I used a part of my lunch break while on Jury duty to explore the grounds of the Rockland County Courthouse, a limestone art deco structure dating to 1928.
The main stair hall and foyer to the courtrooms are detailed with bas relief sculpture, painting, and lighting fixtures in carved stone, glass and bronze. The vocabulary of the decorative program is neoclassic crossed with biomorphic art deco; lots of swirly foliate forms in amongst the zigzagging geometry. The top of the stair has two large bronze and glass torchieres on coffee colored marble plinths.
The walls have matching sconces. And the ceiling has a huge gilded and painted zodiac surrounding a river valley (the Hudson presumably) scene, all flanked by eagles holding the scales of justice, surmounting fasces… whew.

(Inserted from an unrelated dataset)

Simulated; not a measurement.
{"formula": "Ca3Cu2Al9", "space_group": "Immm", "property": "electric field gradients and quadrupole couplings", "method": {"name": "r²SCAN", "program": "dft", "known_error": "In our tests on 74 crystals, 83 quadrupole couplings of various elements lay typically 10% from the measured ones, and within 25% four times in five, though small ones can be far off."}, "notes": ["The gradients are for atoms at rest. Vzz is the tensor's principal value of largest size. A coupling is the size of eQVzz/h, for the isotope's tabulated quadrupole moment Q (Stone, IAEA, INDC(NDS)-0833, 2021). A site's number counts its element's sites in the structure's order."], "caution": "Some of these results are doubtful; see the notes after them.", "values": {"sites": {"Ca1": {"Vzz_1e21_V_per_m2": -0.92, "asymmetry": 0.06, "isotope": "43Ca", "quadrupole_coupling_size_MHz": 0.912, "highest_NQR_line_MHz": 0.195}, "Ca2": {"Vzz_1e21_V_per_m2": 0.8, "asymmetry": 0.26, "isotope": "43Ca", "quadrupole_coupling_size_MHz": 0.787, "highest_NQR_line_MHz": 0.167}, "Cu": {"Vzz_1e21_V_per_m2": -1.02, "asymmetry": 0.5, "Vzz_axis": "along c", "isotope": "63Cu", "quadrupole_coupling_size_MHz": 5.42, "highest_NQR_line_MHz": 2.82}, "Al1": {"Vzz_1e21_V_per_m2": -1.69, "asymmetry": 0.84, "isotope": "27Al", "quadrupole_coupling_size_MHz": 5.99, "highest_NQR_line_MHz": 1.63}, "Al2": {"Vzz_1e21_V_per_m2": 1.53, "asymmetry": 0.19, "isotope": "27Al", "quadrupole_coupling_size_MHz": 5.43, "highest_NQR_line_MHz": 1.62}, "Al3": {"Vzz_1e21_V_per_m2": 1.15, "asymmetry": 0.63, "isotope": "27Al", "quadrupole_coupling_size_MHz": 4.06, "highest_NQR_line_MHz": 1.14}}}, "structure": {"cell": {"a": 4.301, "b": 10.08, "c": 12.365}, "sites": [["Ca", "2a", 0, 0, 0], ["Ca", "4i", 0, 0, 0.3094], ["Cu", "4h", 0, 0.2119, 0.5], ["Al", "2d", 0.5, 0, 0.5], ["Al", "8l", 0, 0.2819, 0.1242], ["Al", "8l", 0, 0.3644, 0.3391]], "relaxed_in": "r²SCAN", "starting_structure": "a calculated one from the Alexandria database"}, "ground_state": {"method": "r²SCAN", "program": "dft", "energy_above_hull_meV_per_atom": 65, "magnetic_order": "none"}, "notes_on_the_results": {"notes": ["By Löwdin's projections, Cu's d orbitals hold 9.70 electrons, and dxy + dx²−y² − (dxz + dyz)/2 − dz² is +0.02, with z along the axis of Vzz. These counts move charge from anions to cations, so they compare only between sites with like neighbours, and to about 0.03 electron. A positive imbalance makes Vzz more positive, but uneven p orbitals, which aren't counted, often outweigh it.", "At Ca1, Ca2, Al1, Al2 and Al3, a coarser mesh of k-points may change the gradient by up to a quarter, or by 0.04 × 10²¹ V/m² where it is small.", "Where the asymmetry is near 1, Vzz's sign and axis say little."]}, "run_times": {"this_property": ["r²SCAN single point with electric field gradients, 2 runs (14 atoms): 13 s (375 k-points) and 14 s (768 k-points) on 16 vCPUs (AMD EPYC).", "r²SCAN single point (14 atoms, 375 k-points): 11 s on 16 vCPUs (AMD EPYC).", "Together these used 10 vCPU-minutes."]}}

I wonder who wrote the sculptor’s brief and what a laundry list of points it contained.
The doors to this area are locked from the main entrance; one accesses the space through the 2nd floor of the 2001 addition. However, if you walk around to the exterior of the main façade, you’re treated to more sculptural metalwork. There are many lovely examples of grillework around the building, both in wrought iron and nickeled bronze, as well the three pairs of double doors on the main façade.
These doors have very bold wrought iron work, especially the ribbons in the lower sections, and overlapping wreathes of laurel that climb to the axe-head details in the top panel.

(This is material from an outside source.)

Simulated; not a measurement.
{"formula": "AgCd2GaSe4", "space_group": "I-42m", "property": "spin–orbit splittings at the band edges", "method": {"name": "r²SCAN with spin–orbit coupling", "program": "dft", "known_error": "In our tests on 11 semiconductors with no atom heavier than tellurium, r²SCAN's split-off energies were typically 5% under the measured ones (in Carrier and Wei, arXiv:cond-mat/0403409), while its gaps are usually too narrow, and its spin splittings have had only one test against measurement (Sakano et al., arXiv:1205.3005)."}, "notes": ["The bands, and so the gap, were made self-consistent with spin–orbit coupling, with no atom moved.", "Coordinates of k are in the reciprocal axes of the conventional cell.", "The remaining notes are on the crystal's structure and ground state.", "r²SCAN+rVV10 puts Cu's and Ag's filled d levels too high, so such a compound's gap is typically 0.6 to 1.1 eV too narrow, and can close."], "structure": {"cell": {"a": 6.056, "c": 11.52}, "sites": [["Ag", "2a", 0, 0, 0], ["Cd", "4d", 0, 0.5, 0.25], ["Ga", "2b", 0, 0, 0.5], ["Se", "8i", 0.2333, 0.2333, 0.383]], "relaxed_in": "r²SCAN+rVV10", "starting_structure": "a calculated one from the Alexandria database"}, "values": {"r²SCAN_gap_without_the_coupling_eV": 0.92, "r²SCAN_gap_with_the_coupling_eV": 0.86, "valence_top_at": "near k = (0.03, 0, 0)", "conduction_bottom_at": "Γ", "valence_split_off_energy_eV": 0.27, "valence_spin_splitting_meV": 23, "valence_spin_splitting_coefficient_α_eV_Å": 0.34, "conduction_spin_splitting_meV": 0, "conduction_spin_splitting_coefficient_α_eV_Å": 0.05}, "measured": ["Measured on Cd2GaAgSe4 (Pmn21): band gap 1.7 eV (293 K, optical absorption edge).", "Measured on AgCd2GaSe4 (phase not stated): band gap 1.7 eV (293 K, approximate value).", "Measured on AgCd2GaSe4 (phase not stated): band gap 1.74 eV (77 K, approximate value)."], "ground_state": {"method": "r²SCAN+rVV10", "program": "dft", "energy_above_hull_meV_per_atom": 2, "magnetic_order": "none"}, "notes_on_the_results": {"notes": ["Without the coupling, the valence edge at Γ has three levels within 185 meV. With it, the second pair of levels there lies 139 meV lower than the first, and the third 367 meV lower. That fits one threefold level which the crystal field has split, with a split-off energy of 265 meV, though the levels' orbitals weren't examined.", "Without the coupling, the conduction edge isn't a threefold level that lies clear of the other bands, so it gets no split-off energy.", "Spins at the valence edge: the band's two branches lie 23 meV apart. The edge lies 0.032 Å⁻¹ from Γ, where time reversal makes them meet, and 5.1 meV higher than the band there. Near Γ they part by 2αk, with a linear coefficient α of 0.34 eV Å across [0 0 1] and next to nothing along it. The spins turn the opposite way to k as k goes round the point, in Dresselhaus's pattern. Their component along any one axis makes up at most 50% of their squared length, with each direction of k weighted by its splitting squared.", "Spins at the conduction edge: the band's two branches lie within 1 meV of each other. Near Γ they part by 2αk, with a linear coefficient α of 0.05 eV Å across [0 0 1] and next to nothing along it. The spins turn the opposite way to k as k goes round the point, in Dresselhaus's pattern. Their component along any one axis makes up at most 50% of their squared length, with each direction of k weighted by its splitting squared."]}, "run_times": {"this_property": ["r²SCAN single point, 2 runs (8 atoms): 8 s (75 k-points) and 13 s (200 k-points) on 4 vCPUs (AMD EPYC).", "r²SCAN single point with band energies, 2 runs (8 atoms, 5×5×5 k-mesh): 20 s (bands at 3 k-points) and 35 s (bands at 70 k-points) on 4 vCPUs.", "r²SCAN+SOC single point with band energies (8 atoms, 75 k-points, with a search for the band edges): 66 s on 16 vCPUs (AMD EPYC).", "Together these used 23 vCPU-minutes."]}}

This axe-head detail, perhaps an emblem of justice (though that’s just a guess) is repeated in the window guards you can see below the small grille pictured below.
The main event, lighting-wise on the exterior are the two massive pier lights on granite bases. Though these appear to be patinated bronze, the green is simply paint. These are made of cast iron.
The tops are tiered, cascading, waterfalls over the octagonal lantern body. That, along with much scrolling, foliate, icicled, ribbed, and otherwise decorative stuff is supported on four base-and-capital-less fluted columns, and furthermore on an octagonal base supported by four resolute looking turtles.
It just so happened that I was walking past the 5th avenue and 42nd St. branch of the New York Public Library late last night and happened to notice the same beasts supporting the flagpole there. Coincidence… conspiracy…? Perhaps there’s some iconographic significance to the turtle (long life? slow pace?)
No description of the decorative arts and sculpture of the Rockland County Courthouse would be complete without a mention of the sculpture commissioned for the 1987 rededication of the building (in celebration of the 200th anniversary of the signing of the US constitution.) I met a woman while on jury duty in this building 10 years ago who was commissioned to write a poem for the occasion, which was also enlivened by the unveiling of a new sculpture that was under wraps until the beginning of the ceremony. She described a hush that fell over the crowd when she got on the podium to read her poem and the wraps fell away from the new sculpture. The assembled citizens, town politicos, and various random dignitaries were left publicly applauding the sculpture. I leave it to your own imagination to imagine what they thought of its shape.
I only wish it was made of a better material than concrete. It is not aging as well as it might if it was made of one of the classics like limestone, marble, or bronze.